According to the figures published in the most recent English Housing Survey, (2010 –2011) home-ownership continues to be a mere pipe dream for those looking to own their own home. According to the Study, only 14.45 million (66%) of English folks live in their own homes, a decline of 1% on figures from the 2009/2010 study.
It’s also no surprise that the number of people accommodated within the private rented sector has risen. The annual report carried out by the Office of National Statistics revealed that an increase of 8% of people or 3.62 million and a whopping 16.5% of private households are now opting for homes with private landlords. Considering that in 2001, only 10% of the English population rented privately, the interest in the private rented sector has resulted in a steadily increase of rents. The survey further showed the average rent in the private rented sector as about £160 per week, while in the social rented sector, average rents were about £70 per week.
Because of demand for rented property from private landlords, mobility within the sector has shrunk. Private tenants looking for larger properties are finding suitable accommodation for growing families difficult to come by. Figures from the report show that overcrowding is just as prevalent as with the social sector. Whereas 7% of social renters were victim to overcrowding, close behind them, 6% of private renters also have problems with overcrowding.
The Rise of Generation Rent
The survey also revealed that 10% of all owner-occupiers were under the age of 35, but over 50% of all private renters were in this age group. While it’s good news for private landlords, the double edged sword is not without it’s faults as the number of under 35-year-olds fail to get that all important first step on the property ladder.

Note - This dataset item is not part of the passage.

DFT results

| formula | system | method | remark | common logarithm of the uptake rate on H-terminated SiGe normalized to that on SiO₂ (lower limit, 400 °C) | common logarithm of the uptake rate on H-terminated SiGe normalized to that on SiO₂ (lower limit, 500 °C) | common logarithm of the uptake rate on H-terminated SiGe normalized to that on SiO₂ (lower limit, 600 °C) | upper bound of the log10 uptake rate on hydrogen-terminated SiGe relative to SiO₂ at 400 °C | upper bound of the log10 uptake rate on hydrogen-terminated SiGe relative to SiO₂ at 500 °C | upper bound of the log10 uptake rate on hydrogen-terminated SiGe relative to SiO₂ at 600 °C |
|---|---|---|---|---|---|---|---|---|---|
| Si0.5Ge0.5(100)-(2×1), with one H on each dimer atom versus amorphous SiO2 with 4.1 OH per nm² | initial uptake of SiHCl3 with no inhibitor, precursor partial pressure 10 Pa | transition-state theory on HSE06-D3(BJ)//r2SCAN+rVV10 (no better than guessing on published processes) | r2SCAN+rVV10 missed its lab check on sticking probabilities; first steps on ideal surfaces, not a film's selectivity; one patch of a glass that a learned potential made; the limits are for a further step that takes 1 s or no time; the slab has a lower form; this approach missed its lab check on selectivity; uptake on H-terminated SiGe may be too high | -6.3 | -5.2 | -4.4 | -4.1 | -3.3 | -2.6 |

With the private rented sector taking up the slack of the housing gap, there is still not enough available housing stock to go around, with as many as 6 tenants vying for each available private rented property that comes on the market.
According to the Council of Mortgage Lenders, (CML) the number of buy-to-let properties rose by 84,000 in 2011 but buy-to-let is still relatively subdued, despite landlords grabbing £160 billion worth of property.
Lettings Agents and Property Services, Countrywide have also noted a 24% increase of new tenants registering for private rented accommodation in 2011, when compared to 2010, another massive 275,000 new tenants all searching for property to rent. London still appears to be the region of most growth….and of increasing rents than any other region. Countrywide’s quarterly report also confirm that an increasing number of properties are snapped up by tenants before they are even advertised and any property that does make it to the advertising stage is let on average within 13.6 days.